When you’re starting out, it’s easy to feel intimidated by colleagues who have more experience than you. But your talents are valuable. Here are some tips on how to act as if you’re confident, whether you feel it or not.
Volunteer for projects that will require you to build new skills, even if you feel unsure of your abilities. This will prove you have the capacity to learn, adapt and grow. And it shows your superiors you’re eager to try new things.
Keep things in perspective
Remember, the mentors and colleagues you look up to weren’t as accomplished as they are now when they started out. Give yourself credit for what you’ve achieved so far.
Be a sponge
Seize every opportunity to learn from those above you. When your boss gives you feedback, if it rings true, try to incorporate it into your work moving forward. Discriminate between what’s constructive and what isn’t.
Chat with your girlfriends
There can be a lot of challenges to grapple with when you’re laying the foundation for your career. Chances are, your friends are in the same boat. Set aside time to commiserate with them—you’ll be reassured that you’re not the only one.
Being flustered will only make matters worse. Give yourself plenty of time in the morning to get to the office, so you arrive feeling ready to get started, not rushed. Work through your to-do list and respond to emails and other correspondences in a timely fashion. This will help you feel like you’ve got things under control.

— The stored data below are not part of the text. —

Calculations on a (0 0 1) slab of TiMnO4 (titanium manganese oxide) [P2/c] (7.3 Å film) with PBEsol+U (remark: not the ground state) yield a largest atomic spin magnetic moment of 3.020 Bohr magnetons.
Calculations on Hf replacing Ta (HfTa) in TaNbMoP3 (tantalum niobium molybdenum phosphide) [P3m1] (1 in 4) with r²SCAN yield a ΔE_sub of -0.5 eV.
Calculations on the neutral Ge vacancy (VGe) in Rh2ZnGe (rhodium zinc germanide) [Fm-3m] (32-atom cell, from the pure elements) with LDA (remark: doubtful: it includes the strain energy of another functional's geometry) yield a ΔEf of 1.5 eV.
Calculations on the Ni-Ag-In compound NiAg3In6 [P3m1] with r²SCAN yield a N(E) within ~0.4 eV of EF of 0.345 states/eV per atom.
With vdW-DF-cx, we obtain for Mn replacing Ge (MnGe) in ZrGeO4 [I41/a] (1 in 4) a cell spin magnetic moment of 3 Bohr magnetons and a largest atomic spin magnetic moment of 2.525 Bohr magnetons.
Calculations on SrBi2HfS6 (strontium bismuth hafnium sulfide) [R3] with MACE-MPA-0 (machine-learned potential) yield a bulk modulus K of 52 GPa.
With r²SCAN, we obtain for neutral H in an interstitial position (H(i)) in Ti-V-Cr compound TiV2Cr [P4/mmm] (32-atom cell, from the pure elements) a ΔEf of -0.7 eV.
Calculations on a (10-10) slab of Sc-Ni-Au compound Sc3NiAu2 [P-3m1] (8.0 Å film) with r²SCAN yield a mean distance to the closest neighbouring atom of 2.661 Å, a slab thickness between the outermost nuclei of 6.729 Å and a closest atom–atom distance of 2.483 Å.
Calculations on GeTe [P3m1] with rVV10 yield a N(E) within ~0.2 eV of EF of 0.112 states/eV per atom.
With r²SCAN, we obtain for the Fe-Co-Pd-Pt compound Fe5CoPdPt3 [Pmm2] an average nearest-neighbor distance around Pd (CN = 12) of 2.695 Å.
With HSE06, we obtain for Ti2VSi2Ge [Cmmm] a computed band-gap energy of 0.0 eV.
Calculations on N replacing O (NO) in pyrite-type IrO2 (1 in 16) with TM (remark: doubtful: it includes the strain energy of another functional's geometry) yield a ΔE_sub of 1.9 eV.
Calculations on Ba2LaRuO6 (barium lanthanum ruthenium oxide) [P-1] with PBEsol+DMFT (remark: not the ground state) yield a max. long-lived d moment (PM state) of 2.399 Bohr magnetons and a largest unscreened (instantaneous) d-shell local moment of 2.712 Bohr magnetons.
Calculations on Na replacing Hf (NaHf) in Hf-Mo-Cr compound HfMoCr4 [F-43m] (1 in 4) with r²SCAN yield a N(E) within ~0.4 eV of EF of 0.738 states/eV per atom.
Calculations on a (001) film of Ba2CuP2O8 (about 13 Å thick) with PBEsol (remark: not the ground state) yield a cell parameter a of 5.133 Å, a b-axis lattice constant of 12.10 Å, a mean distance to the closest neighbouring atom of 1.736 Å and a thickness t measured between outermost atomic centres of 11.04 Å.
With r²SCAN+SOC, we obtain for the Zr-Au-Ag compound Zr2AuAg [P4/mmm] (remark: doubtful: it includes the strain energy of another functional's geometry) a formation energy from the elements of -0.3 eV per atom.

Don’t let work consume you
Make time for fun activities with friends—or do something relaxing and rejuvenating on your own. Be fully present while you’re doing it—don’t let your mind drift back to the office. You’ll return to work recharged and prepared to take on the next challenge.
Never sell yourself short
Your insights are needed, regardless of how new you are to the business. Don’t be afraid to speak up in a meeting or propose an idea. The more you do this, the more your colleagues will value your opinion.

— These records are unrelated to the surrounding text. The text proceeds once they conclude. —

Calculated properties

- K₂P₂Pd (space group No. 63): TASK calculated VBM–CBM gap 1.33 eV
- AsGaSeSi (space group No. 12): DD-r2SCANH with spin-orbit coupling calculated VBM–CBM gap 1.98 eV
- MnS₂Zn (space group No. 115): HSE06 calculated VBM–CBM gap 3.60 eV
- GaO (space group Pbca): DD-r2SCANH with spin-orbit coupling calculated VBM–CBM gap 4.08 eV
- S₄SbTl (space group No. 54): HSE06 calculated VBM–CBM gap 0.53 eV
- Zn2AuAlTe4 (space group I-42m): HSE06 calculated VBM–CBM gap 1.75 eV
- CaMgO₆Te₂ (space group No. 62): r2SCAN calculated VBM–CBM gap 2.61 eV
- CdGa₃₀P₃₀S (space group No. 146), no spin: r2SCANh calculated VBM–CBM gap 2.32 eV
- Cu₃Mn₃O₈ (space group No. 96): r2SCAN+U calculated VBM–CBM gap 0.48 eV
- As₅HfTa₄ (space group No. 80): r2SCAN+rVV10 calculated VBM–CBM gap 0.00 eV
- NbO₁₀V₃ (space group No. 139): HSE06 calculated VBM–CBM gap 1.67 eV
- As₄NiSe₈Tl₂ (space group No. 2): HSE06 calculated VBM–CBM gap 1.45 eV
- AlAs₄CuSi₂ (space group No. 7): HSE06 calculated VBM–CBM gap 1.43 eV
- B20 ruthenium monosilicide: HSE06 calculated VBM–CBM gap 0.74 eV [measured: band gap 0.31 eV (activated resistivity)]
- Ag2In2TiS4 (space group P42/mcm): r2SCAN+rVV10 calculated VBM–CBM gap 1.42 eV
- BaMn2OTe2 (space group Pmmn): r2SCAN+rVV10 calculated VBM–CBM gap 2.02 eV
- Ga₂GeN₄Zn (space group No. 31): evGW0 calculated VBM–CBM gap 3.64 eV [measured: Ga2GeN4Zn (alloy, P63mc): band gap 3.02 eV]
- Br₆InNb (space group No. 149): G0W0 with spin-orbit coupling calculated VBM–CBM gap 0.72 eV
- HfSSe₂ (space group No. 11), start: HSE06: GW (G₀W₀@HSE06) calculated VBM–CBM gap 1.12 eV
- Cs₃F₆Sb (space group No. 146): HSE06 calculated VBM–CBM gap 5.90 eV
- AgAlSe2 (space group P212121): HSE06 calculated VBM–CBM gap 2.58 eV [measured: AgAlSe2 (chalcopyrite, I-42d): band gap 2.55 eV]
- Ag₂AsBrHg₂I₂ (space group No. 115): HSE06 calculated VBM–CBM gap 1.09 eV
- HfO₄Sn (space group No. 47): DD-RSH-CAM with spin-orbit coupling calculated VBM–CBM gap 5.05 eV
- Ba₂Bi₂Nb₂O₁₂Ti (space group No. 166): HSE06 calculated VBM–CBM gap 3.65 eV
- SbTe₅ (space group No. 164): r2SCAN+rVV10 calculated VBM–CBM gap 0.00 eV
- Mg₂O₈W₃ (space group No. 8): HSE06 calculated VBM–CBM gap 2.15 eV
- ZrSn2O6 (space group Pmn21): HSE06 calculated VBM–CBM gap 3.41 eV
- AlMoO₄ (space group No. 12): r2SCAN calculated VBM–CBM gap 1.17 eV
- CdGaLaO₆Ti (space group No. 7): r2SCANh calculated VBM–CBM gap 4.51 eV
- Cu₂Li₄Te₃ (space group No. 164): r2SCAN+D4 calculated VBM–CBM gap 1.68 eV
- Pb₂SiS₄ (lead thiosilicate) (space group No. 70): DD-r2SCANH with spin-orbit coupling calculated VBM–CBM gap 2.21 eV
- LiAg3Sc4S8 (space group R-3m): HSE06 calculated VBM–CBM gap 2.20 eV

First-principles data

When Se on O's site in wurtzite ZnO (P63mc) (charge +1, spin 1/2, about C1 symmetry, nucleus: Zn with 3 O at 1.92 to 1.93 Å and 1 Se at 2.49 Å, 2.49 Å from the atom with the most spin) is calculated with HSE06, the quadrupole coupling constant of ⁶⁷Zn is 47.6 MHz, the ηQ is 0.11, the ∫(ρ↑ − ρ↓) dV over the atom's Voronoi cell is 0.060 electrons, the atomic s spin population ρs (PAW sphere) is -0.009 electrons, the Np↑ − Np↓ in the atom's PAW sphere is 0.010 electrons and the d-orbital spin population in the atom's PAW sphere is 0.039 electrons.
DFT results

formula, space group, system, functional, remark, result, experiment
Rb2NaFeF6, Fm-3m, -, MACE-MPA-0 (machine-learned potential), -, average volume per atom 16.6 Å3/atom, "volume 15.15 Å³/atom (293 K, diffraction)"
BiI3-type FeCl3, -, uniaxial strain ∥ [11-20]: +1%, rVV10, not the ground state, magnetic moment 1.25 μB per atom, -
WZrS4, P-6m2, -, GFN1-xTB (tight binding), doubtful: it relaxed to a cell whose proportions differ from the given one's by over 8%, bulk modulus 58 GPa, -
NiCo2RuSi8, C2/m, "biaxial ε_∥ = -0.5%, (010) plane", PBEsol, "doubtful: the average over energy may be far from the value at the Fermi level itself, and can even change the other way", "near-Fermi-level density of states (DOS, window half-width ≈ 0.4 eV) 0.369 states/eV per atom", -
ZnCd5O6, P-3m1, "biaxial ε_∥ = +3%, (0001) plane", PBEsol, -, average volume per atom 12.8 Å3/atom, -
Ni2ThSi2, I4/mmm, -, PET-OMat-S (machine-learned potential), -, average volume per atom 15.9 Å3/atom, volume 15.87 Å³/atom (diffraction)
D022 Ga3Ta, -, -, PET-MAD-S 1.6 (machine-learned potential), -, average volume per atom 15.5 Å3/atom, volume 16.05 Å³/atom (diffraction)
InBN2, R3m, pressure: 10 GPa, PBEsol, -, lattice constant a 2.977 angstrom; lattice constant c 15.39 angstrom; volumetric mass density 6.480 g/cm3; mean nearest-neighbor separation 1.678 angstrom; smallest first-neighbour distance of nitrogen 1.441 angstrom; first-shell N bond distance (max.) 1.792 angstrom, -
ZnSiO3, Ibam, "-2.25% (001) biaxial strain, out-of-plane dimension fixed", PBE, -, mean nearest-neighbor separation 1.700 angstrom; smallest first-neighbour distance of oxygen 1.632 angstrom; first-shell O bond distance (max.) 1.644 angstrom, -
Mg2Pt3O8, R-3m, +1% biaxial strain in the (10-10) plane, PBEsol, -, average volume per atom 11.9 Å3/atom, -
CoMnSc, Amm2, "biaxial ε_∥ = -1%, (100) plane", PBE, doubtful, lattice constant a 8.306 angstrom; cell length b 4.826 angstrom; lattice constant c 8.178 angstrom; volumetric mass density 6.437 g/cm3; mean nearest-neighbor separation 2.505 angstrom; smallest first-neighbour distance of manganese 2.338 angstrom, -
SnSiO4, P21, "+1.5% uniaxial strain along [001], other dimensions held", PBEsol, -, mean nearest-neighbor separation 1.677 angstrom; smallest first-neighbour distance of oxygen 1.614 angstrom; first-shell O bond distance (max.) 1.641 angstrom, -
Sn2GeSi3N8, Pm, -1.2% uniaxial strain along [001], SevenNet-0 (machine-learned potential), -, strain energy 0.773 meV per atom; tension-positive uniaxial stress -1.538 GPa, -
orthorhombic SiSe2, -, "biaxial ε_∥ = +0.5%, (100) plane", LDA, -, average electron effective mass 0.55 m0, -
cubic TiBaO3, -, "uniaxially strained by +3% along [111], zero transverse strain", GW (G0W0@PBE), -, calculated band-gap energy 2.94 eV, "unstrained TiBaO3 (Pm-3m): band gap 3.41 eV (thermal gap from high-temperature equilibrium conductivity (above 600 C), conductivity minimum vs PO2)"
Cd4S3Se, P3m1, pressure: 2 GPa, PBE, doubtful, static ε_r 9.9, -
Al2ScYN4, R-3m, -, LDA, -, average electron effective mass 0.31 m0, -
GeSe, -, "sheet, +1.5% biaxial strain in its plane", PBE, -, strain energy 2.762 meV per atom; mean normal membrane stress (tension positive) 0.657 N/m, -
TaLiO3, R-3c, -, SevenNet-0 (machine-learned potential), -, softest optical mode frequency at q = 0 (negative if unstable) -169.9 cm⁻¹, -
ZrCo2Si6, Immm, -, PBEsol, -, ΔH_f -0.52 eV/atom, -
Ga2NP, P-6m2, -, LDA, doubtful: it relaxed to a cell whose proportions differ from the given one's by over 8%, average volume per atom 16.6 Å3/atom, -
HfZrC2, R-3m, +1.6% biaxial strain in the (11-20) plane, WC, -, calculated band-gap energy 0.00 eV, -
alpha-CdSO4, -, -, SevenNet-l3i5 (machine-learned potential), -, average volume per atom 13.1 Å3/atom, volume 12.12 Å³/atom (diffraction)
Zr2HfCN2, P3m1, "biaxial ε_∥ = -1%, (11-20) plane", PBE+rVV10L, -, "near-Fermi-level density of states (DOS, window half-width ≈ 0.2 eV) 0.292 states/eV per atom", -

## Ca6CoN5 [P6_3/mcm]
r2SCAN shifted to the HSE06 gap results
refractive index at long wavelengths: 2.29
electronic permittivity: 5.25
refractive index at 589 nm: 2.51
birefringence at long wavelengths: 0.197
birefringence at 589 nm: 0.362
onset of direct absorption at 1 per μm: 2.21 eV

## Gd2FeCoSi2 [P-4m2]
r2SCAN meta-GGA results
electrons per atom (filled shells, Co 3d): 7.9
band centre from the Fermi level (filled shells, Co 3d): -2.07 eV
electrons per atom (filled shells, Si 3p): 3.0
band centre from the Fermi level (filled shells, Si 3p): -3.03 eV

## BiAuCl6 [P-1]
r2SCAN+rVV10 results
electron mass (at 16° from b): 2.0 m_e
electron mass (at 19° from the normal to the bc plane): 5.7 m_e

## K2Pb(SeO4)2 [R-3m]
r2SCAN meta-GGA results
field gradient Vzz (K): -1.24 ×10²¹ V/m²
field gradient's asymmetry (K): 0.00
quadrupole coupling size (K): 1.81 MHz
highest NQR line (K): 0.904 MHz
field gradient Vzz (Pb): -15.4 ×10²¹ V/m²
field gradient's asymmetry (Pb): 0.00

## SmDyBr3 [C2/m]
r2SCAN+rVV10 results
formation energy: -1.77 eV/atom

## RbKAgBi [Amm2]
r2SCAN+rVV10 results
bulk modulus: 18 GPa

## Sr2Pd2Si [Fdd2]
r2SCAN meta-GGA results
field gradient Vzz (Sr): -7.62 ×10²¹ V/m²
field gradient's asymmetry (Sr): 0.79
quadrupole coupling size (Sr): 56.2 MHz
highest NQR line (Sr): 8.88 MHz
field gradient Vzz (Pd): -14.0 ×10²¹ V/m²
field gradient's asymmetry (Pd): 0.77

## Ca2FeN2 [C2/m]
r2SCAN meta-GGA results
energy above hull: 0.0 meV/atom
cohesive energy: 4.58 eV/atom
density: 3.49 g/cm³

## Hf4CuGe4 [C2/m]
r2SCAN meta-GGA results
volume: 17.4 Å³/atom

## C6H8CdN10O4 [C2/c]
r2SCAN+rVV10 results
formation energy: -0.29 eV/atom

## ScRhPtIn [I-4m2]
r2SCAN meta-GGA results
mean Bader charge (Sc): 1.63 e
mean Bader charge (Rh): -0.84 e
mean Bader charge (Pt): -1.33 e
mean Bader charge (In): 0.54 e

## C9H8MnO8 [P-1]
r2SCAN+rVV10 results
formation energy: -0.80 eV/atom

## Cu2TcCl6 [R-3]
r2SCAN+rVV10 shifted to the HSE06 gap results
refractive index at long wavelengths: 2.48
electronic permittivity: 6.14
refractive index at 589 nm: 4.00
birefringence at long wavelengths: 0.375
birefringence at 589 nm: 1.719
onset of direct absorption at 1 per μm: 1.93 eV

## Hg4Te3S [R3m]
r2SCAN+rVV10 results
interband ε2 (0.5 eV): 3.7
interband ε2 (0.75 eV): 3.5
interband ε2 (1 eV): 4.9
interband ε2 (1.25 eV): 4.9
interband ε2 (1.5 eV): 5.1
interband ε2 (2 eV): 10

## Ba2Cu7Al12 [P-6]
r2SCAN meta-GGA results
nearest neighbours (Cu–Al): 2.45 Å
nearest neighbours (Ba–Cu): 3.26 Å
nearest neighbours (Ba–Al): 3.32 Å

## Zr3Ti3Ge2Si [P-62m]
r2SCAN meta-GGA results
reflectance (450 nm): 40 %
reflectance (550 nm): 50 %
reflectance (633 nm): 57 %
reflectance (650 nm): 58 %

## C16H13ClFN3O2S [P-1]
r2SCAN+rVV10 results
mean Bader charge (F): -0.69 e

## Ti3PdC2 [P6_3/mmc]
r2SCAN meta-GGA results
field gradient Vzz (Pd): 12.6 ×10²¹ V/m²
field gradient's asymmetry (Pd): 0.00
quadrupole coupling size (Pd): 201 MHz
highest NQR line (Pd): 60.3 MHz
field gradient Vzz (C): 0.33 ×10²¹ V/m²
field gradient's asymmetry (C): 0.00

## Rb3UNp3Se8 [R-3m]
HSE06 hybrid DFT results
theoretical band gap: 1.72 eV

## Mn2NiSn3 [Cmmm]
r2SCAN meta-GGA results
log moment slope with log volume: 1.25
hydrostatic bulk modulus: 71.1 GPa

## Sc3Co2NiSn3 [P-62m]
r2SCAN meta-GGA results
magnetic moment: 0.00 μB/atom

## La8GaSn2 [C2/m]
r2SCAN meta-GGA results
states at the Fermi level: 1.01 per eV per atom

## Zr6In5Al [Immm]
r2SCAN meta-GGA results
absorption of a small sphere in water (400 to 700 nm): 14 μm²/μm³
absorption of a small sphere in water (700 to 1350 nm): 6.7 μm²/μm³

## Ba2NiSb2 [Ibam]
r2SCAN+rVV10 results
electrons per atom (filled shells, Sb 5p): 4.5
band centre from the Fermi level (filled shells, Sb 5p): -2.07 eV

Give yourself brownie points
Start keeping track of your accomplishments. Every time you successfully complete a project or give a powerful presentation, make a note of it in a running document. Seeing your achievements in black and white is sure to boost your confidence—and it will be useful down the line when you’re making your case for a raise or promotion.
Be aware of your body language
Smile often, make eye contact and try to put an end to nervous habits like tapping your foot or fidgeting with jewelry. Even if your heart is racing, the right body language will help you appear cool and collected.

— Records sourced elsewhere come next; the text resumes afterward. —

Calculated properties

Within AM05, the (110) surface of alpha-Sn in Fd-3m (11.8 Å film, hydrogen-capped) is found to have an electron affinity (EA) of 4.13 eV.
The (11-20) surface of GaAlNAs in P3m1 (10.6 Å film) was studied in PBEsol+D3(BJ), where its electron affinity (EA) equals 4.18 eV.
A sheet of platinum disulfide (PtS2) in #164 (4-layer-thick film) was studied in PBE, where its electron affinity (EA) equals 4.70 eV.
A sheet of ordered In0.25Ga0.75Se in #8 (2-layer-thick film) was studied in LDA (remark: doubtful), where its electron affinity (EA) equals 4.48 eV.
Within PBE+D3(BJ), the (11-20) face of Ge3C in #187 (t_film = 9.1 Å) is found to have an electron affinity (EA) of 4.43 eV.
The (100) face of ordered In0.75Ga0.25Te0.5Se0.5 in #5 (t_film = 4.1 Å) was studied in PBEsol, where its electron affinity (EA) equals 4.05 eV.
A sheet of BN in P-6m2 (2 layers) was studied in HSE06@PBE (remark: doubtful), where its electron affinity (EA) equals 0.96 eV. In the lab, BN (cubic, F-43m) shows an electron affinity of -0.3 eV.
The (11-20) surface of LiCuHBr in R3m (5.6 Å film) was studied in PBE, where its electron affinity (EA) equals 2.76 eV.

[PET-OMAD-S (machine-learned potential)] kesterite-type SnZnCu2Se4, -2% axial strain in the [110] direction: average volume per atom = 22.5 Å3/atom [observed: unstrained SnZnCu2Se4 (I-42m): volume = 22.93 Å³/atom (diffraction)]
[r²SCAN] tetragonal Na2K2OI2 (space group I4/mmm), sheared by +3.6% between the [100] and [001] axes: E_strain = 0.760 meV per atom, stress in shear = 0.220 GPa
[r²SCAN] hexagonal Nb5N6 (space group P63/mcm), (0001) plane strained biaxially by -1.5%: out-of-plane strain normal to (0001) = 0.881 %
[r²SCAN] rhombohedral Sn2AgAs2 (space group R-3m): average volume per atom = 23.7 Å3/atom
[PBE+U] Rb2KNi2F7 (space group I4/mmm): formation energy per atom = -2.71 eV/atom
[PBEsol] cubic CdCo3N (space group Pm-3m), spins antiparallel between neighbouring (111) planes: N(E) within ~0.4 eV of EF = 1.246 states/eV per atom, maximum spin magnetic moment on a single atom = 0.451 μ_B, energy relative to the ferromagnetically initialized state = 37.59 meV per Co atom
[PBEsol] AlN, freestanding sheet: calculated Eg = 2.97 eV
[PBE] LiBiO2 (space group R-3m) (remark: without LO-TO splitting): ω_max(Γ) = 406 1/cm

DFT results

## tetragonal Ba₃SrSn₄O₁₂ in P4̄2m
rigid-ion Morse (force field) results
remark: doubtful: the cell and its end members may not have kept one structure
alloy formation enthalpy from the I4/mcm parent compounds SrSnO₃ and BaSnO₃: 1.905 meV atom⁻¹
Compound; Space group; Case; Functional; Remark; Result; lab value
Zr-Zn-Pb compound Zr5ZnPb3; P63/mcm; -; r²SCAN; -; bulk modulus 108 GPa; -
Nb-Fe-Sn compound NbFeSn; P-62m; -; r²SCAN; -; volume 16.7 Å³ per atom; -
Ho-Ir-Sn compound HoIrSn; P-62m; -; r²SCAN; -; energy of formation -0.94 eV per atom; -
ordered HgSe0.25S0.75; Pmn21; -; r2SCAN+rVV10; -; "shear modulus 13 GPa; Young's modulus 35 GPa"; -
copper scandium indium oxide Cu2ScInO4; P2/m; -; HSE; -; net moment 0.00 μB per atom; -
Y-Ni compound Y6Ni23; R3m; -; r²SCAN; the magnetic order is undecided; net moment 0.23 μB per atom; -
Yb2Hf3O8; P-1; (10-2) surface; r²SCAN; -; work function 2.81 eV; -
bismuth monotelluride; Fm-3m; -; r2SCAN+rVV10; -; volume 33.2 Å³ per atom; volume = 33.85 Å³/atom (diffraction)
Pb3CdRu4O14; R-3m; -; r2SCAN+U; -; "density 8.45 g/cm³; energy above competing phases -6 meV/atom; states at Fermi level 0.04 per eV per atom"; -
strontium calcium tin selenide Sr6Ca3Sn7Se16; Pm-3n; (310) face; r2SCAN+rVV10; -; surface energy 0.53 J/m²; -
Hf4OsIrPd2Sn2AsTe; R3m; -; r²SCAN; -; bulk modulus 150 GPa; -
β-Ta3Ge; -; -; r²SCAN; -; mean energy of a set of vacancies 2.45 eV; -
pyrochlore thulium digermanate; -; -; r²SCAN; -; bulk modulus 227 GPa; -
Al2GeC; P63/mmc; (10-10) surface; r²SCAN; -; surface energy 1.23 J/m²; -
lutetium scandium hafnium nitride Lu7ScHf6N14; R-3; -; r²SCAN; -; bulk modulus 229 GPa; -
magnesium molybdenum nitride MgMoN2; P-6m2; -; r²SCAN; -; "shear modulus 197 GPa; Young's modulus 473 GPa"; -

Don’t be afraid to give your real opinion, even if you’re worried someone will shoot it down. Saying only what others want to hear means they will agree with you, which can be momentarily gratifying. But it may also mean you will not offer an insight that could have made a big difference.
Feeling poised and put together is an instant confidence booster. So if you have a big presentation or interview, plan to wear an outfit that makes you feel great.